Ellison went on to say that Home Depot — as a store of convenience — had the potential to expand its business with professional customers.
“We’re taking the things that worked on the retail side of the business — simplicity and service — and we’re transporting those things to the pro side of the business, but specific to the needs of the pro customer,” Ellison said.
The new initiative, called “First for Pros,” has already been piloted in Home Depot stores on the West Coast and in the southern and northern divisions.
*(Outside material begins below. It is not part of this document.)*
[1.539, 4.618, 2.721], [1.539, 1.539, 2.721], [4.618, 4.618, 2.721], [4.618, 1.539, 2.721], [1.539, 0.0, 3.81], [1.539, 3.079, 3.81], [4.618, 0.0, 3.81], [4.618, 3.079, 3.81], [3.078, 3.078, 4.901], [3.078, -0.0, 4.901], [6.157, 3.078, 4.903], [6.157, -0.001, 4.903], [3.077, 1.539, 5.994], [3.077, 4.617, 5.994], [-0.001, 1.539, 5.997], [-0.001, 4.617, 5.998], [4.614, 4.617, 7.086], [4.614, 1.539, 7.086], [1.54, 1.538, 7.088], [1.54, 4.617, 7.088], [4.612, 3.078, 8.179], [4.612, 6.156, 8.179], [1.542, 3.078, 8.182], [1.541, -0.001, 8.183], [6.152, 6.156, 9.262], [6.152, 3.078, 9.262], [3.079, 3.078, 9.281], [3.079, 6.156, 9.28], [6.15, 1.538, 10.348], [6.15, 4.617, 10.348], [3.08, 4.617, 10.38], [3.08, 1.538, 10.38], [1.517, 1.538, 11.444], [1.517, 4.617, 11.444], [4.632, 1.538, 11.473], [4.632, 4.616, 11.473], [4.668, 6.155, 13.276], [4.668, 3.077, 13.276], [1.547, 3.078, 13.305], [1.547, 6.156, 13.305], [3.065, 4.617, 14.297], [3.065, 1.538, 14.297], [0.02, 0.0, 15.144], [0.02, 3.079, 15.144], [2.159, 0.0, 16.154], [2.159, 3.079, 16.154], [4.656, 1.54, 16.088], [4.656, 4.619, 16.088], [0.687, 1.539, 17.175], [0.687, 4.618, 17.175], [3.788, 0.0, 17.939], [3.788, 3.079, 17.939], [1.593, 0.0, 18.979], [1.593, 3.079, 18.979], [5.257, 1.539, 18.984], [5.257, 4.618, 18.984], [3.072, 1.539, 20.006], [3.072, 4.618, 20.006], [-0.016, 0.0, 20.8], [-0.016, 3.079, 20.8], [2.173, 0.0, 21.794], [2.173, 3.079, 21.794], [4.661, 1.539, 21.836], [4.661, 4.618, 21.836], [0.699, 1.54, 22.878], [0.699, 4.618, 22.878], [3.788, 0.001, 23.661], [3.788, 3.08, 23.661]]}}, {"contact_face": "(110)", "contact_strains_percent": [-1.8, -4.2], "area_angstrom2": 37.9, "formula": "C40Ir16Si62", "electron_barrier_eV": 0.52, "hole_barrier_eV": 1.7, "interface_energy_J_per_m2": 1.47, "rough_electron_barriers_at_the_semiconductors_upper_and_lower_faces_from_the_field_in_its_middle_eV": [0.01, 1.03], "k_mesh": [4, 4, 1],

Although the company is protective of the details of the program, Ellison highlighted its main features on Dec. 8:
• Special store hours for pro customers
• Dedicated cashiers
• Loading assistance
• Simplified returns process
With a planned 2011 rollout, Ellison said he hoped to have the program up and running by spring, “[when] hopefully we [can] reap the benefits when our traffic picks up during that very busy season for us.”
Both Ellison and his boss, CEO Frank Blake, outlined modest goals when it came to “First for Pros.”
“Obviously, we have a very small share of the pro’s wallet,” Blake said, referring to the $5,000 average annual spend. “And while we will try to broaden that spend, our principal effort will be … to make that purchase of convenience the best possible experience.”
Satisfying the pro customer has always been a struggle for Home Depot. The retailer has made numerous attempts over the years to tailor its services, staff and store format to this diversified — and notoriously demanding — customer segment. In 1998, the company began testing a “pro-only” format in Colma, Calif., just south of San Francisco. The 89,000-sq.-ft. unit, located right across the street from a regular Home Depot store, carried no lawn and garden, home decor or paint, but offered a deep inventory of plumbing, electrical and building materials. Another Home Depot Pro store was opened in Phoenix in 2001, and then three more pilots were added in 2002 in the Dallas, Denver and San Jose, Calif., markets.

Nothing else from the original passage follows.